(I received this book from WaterBrook Press free through Goodreads.com. I appreciate their generosity, but my opinions cannot be swayed.)
When first reading the description of The Crossing, it sounded intriguing. Years ago, at a railroad crossing, a gun-wielding man got on a bus coming back from a high school football game. He shot one of the players in the arm and killed the young cheerleading coach. Many years later, the assistant DA husband of one of the girls who was on the bus, along with the football player--who has now become a police officer--reopen the case to try to get to the bottom of things. The premise sounded good...what I didn't notice was the last bit of the description: "As the Campbells and Casio teeter on the bring of losing everything, will they be able to discover that what begins at the crossing ends at the cross?"
Yes, I had somehow gotten myself involved with contemporary Christian literature by mistake. "Well," I figured, "too late to do anything about this now. Might as well read the book. The premise is still fairly interesting." As it turns out, this was not a bad book at all. It was just not a good book for me.
The characters are all right, though it's a little tough when the introduction to one of the protagonists (Casio, the former-football-player-turned-cop) begins with him raping and beating the crap out of his girlfriend. Apparently, his experiences back on the bus have led to a life of untamed rage (though I found myself wondering if perhaps some of his rage was due to having been named after a cheap brand of plastic keyboard). Claudia, the other main character, is also a wreck--the teacher killed had been her best friend, and she knows some secrets about the possible motive. Her husband Vic, the assistant DA, opens the case to try and bring Claudia peace, but finds that his help is just making everything worse. Luckily, he is understanding of her issues, because he is almost too perfect to be true. Narration is also provided by BJ, the teacher who died. The shifting perspectives actually work pretty well, and provide a variety of ways to look at the story.

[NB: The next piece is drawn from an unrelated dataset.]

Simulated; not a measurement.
{"formula": "K2MnP2S7", "space_group": "P-1", "property": "effective masses", "method": {"name": "r²SCAN+rVV10 without spin–orbit coupling or phonons, as the bare bands' conductivity masses, averaged over each edge's carriers at 300 K", "program": "The DFT code and BoltzTraP2 26.3.1", "known_error": "We have no test on magnets or on bands as narrow as its holes', whose masses depend strongly on the functional, and whose real carriers often hop as small polarons."}, "notes": ["A carrier's mass is the harmonic mean over directions.", "The distance to the next band is the least at one k-point, among the states within 0.1 eV of the edge.", "The moments are held in their order, which a real crystal may have lost at 300 K. Another order, even of nearly the same energy, can halve or double a heavy mass.", "Values are capped at 50 mₑ. A heavier mass is only rough, and the interpolation's noise can make it far too light.", "The remaining notes are on the crystal's structure and ground state.", "Without a U, the gap in r²SCAN+rVV10 of a compound with moments on an open d shell can be several times too narrow.", "r²SCAN+rVV10 can choose the wrong magnetic order, or give one to a crystal that really has none."], "caution": "Some of these results are doubtful; see the notes after them.", "values": {"electron_mass_mₑ": 2.2, "electron_masses_by_direction_mₑ": {"at 5° from a": 0.9, "at 16° from the normal to the ac plane": 4.7, "normal to the ab plane": "over 50"}, "electron_density_of_states_mass_mₑ": 3.8, "effective_density_of_conduction_states_at_300_K_per_cm3": 1.9e+20, "distance_to_the_next_conduction_band_of_its_spin_eV": 0.0, "hole_mass_mₑ": 19, "hole_masses_by_direction_mₑ": {"at 24° from the normal to the ac plane": 12, "at 13° from [110]": 28, "at 22° from the normal to the ab plane": 29}, "hole_density_of_states_mass_mₑ": 6.5, "effective_density_of_valence_states_at_300_K_per_cm3": 4.2e+20, "distance_to_the_next_valence_band_of_its_spin_eV": 0.21}, "structure": {"cell": {"a": 8.384, "b": 8.765, "c": 8.853, "alpha": 72.6, "beta": 73.62, "gamma": 74.24}, "sites": [["K", "2i", 0.1579, 0.0498, 0.1161], ["K", "2i", 0.1626, 0.619, 0.5374], ["Mn", "2i", 0.4911, 0.325, 0.1974], ["P", "2i", 0.1881, 0.6053, 0.1097], ["P", "2i", 0.4419, 0.9427, 0.4361], ["S", "2i", -0.0213, 0.7323, 0.2231], ["S", "2i", 0.1901, 0.9977, 0.4944], ["S", "2i", 0.2033, 0.3582, 0.2023], ["S", "2i", 0.2137, 0.6791, 0.8625], ["S", "2i", 0.4152, 0.6221, 0.1491], ["S", "2i", 0.4603, 0.2996, 0.497], ["S", "2i", 0.4608, 0.9582, 0.8044]], "relaxed_in": "r²SCAN+rVV10", "starting_structure": "a guess, made by putting other elements into another crystal's structure, and relaxing or resizing it with learned potentials"}, "ground_state": {"method": "r²SCAN+rVV10", "program": "dft", "energy_above_hull_meV_per_atom": 0, "magnetic_order": "antiferromagnetic"}, "notes_on_the_results": {"notes": ["Electrons: 0.90 mₑ at 5° from a, 4.74 at 16° from the normal to the ac plane and 62 normal to the ab plane, with a harmonic mean of 2.24. Their density-of-states mass, with all bands and valleys, is 3.85 mₑ. At the edge's own wavevector, the next band of its spin lies 0.01 eV higher. Among the states within 0.1 eV of the edge, that vertical distance falls to zero.", "HSE06 puts a band edge in another valley, so the masses may differ from these.", "The gap of these bands, 0.61 eV, is well under HSE06's, 1.23, but HSE06 can overstate the gaps of such compounds, so either may be the nearer.", "The magnetic cell is twice as large as the crystal's primitive cell. That folds the bands, so the next band can be the same one, brought from another wavevector."]}, "run_times": {"this_property": ["r²SCAN+rVV10 single point with band energies, 7 runs (48 atoms, 40 k-points, spin-polarised): from 50 s (bands at 32 k-points) to 12 min (bands at 160 k-points) on 16 vCPUs, summing to 33 min.", "BoltzTraP2, band interpolation and Boltzmann transport (48 atoms, 14 bands, 428 irreducible k-points): 5 s on 4 vCPUs (AMD EPYC).", "Together these used 8.9 vCPU-hours."]}}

The story itself is all right, though there are many diversions from the heart of the mystery, instead focusing on Claudia's relationships with Vic and God, and also on Casio's relationship with his girlfriend Hannah. I often found myself bored with Claudia and her philosophical and theological tangents. The author tried to bring in some other issues, including her relationship with her pastor father and critical mother, but I found those mostly distracting. Another problem was that the stakes for the characters never got very high. The plot plodded along as Vic and Casio investigate the old case, but really no one is ever in danger, and aside from possible closure, there is no real drive to solve this murder. The only real shock in the whole novel doesn't even have anything to do with the murder. Personally, I didn't find "Will Claudia be able to reconnect with her husband AND God?" to be a particularly pressing motivation to keep reading.
As I said, I am sure there are people who would enjoy this book. It is well-written, and the characters were for the most part reasonably realistic and interesting. However, my lack of interest in the Christian aspect of the story served as a major turn off for me.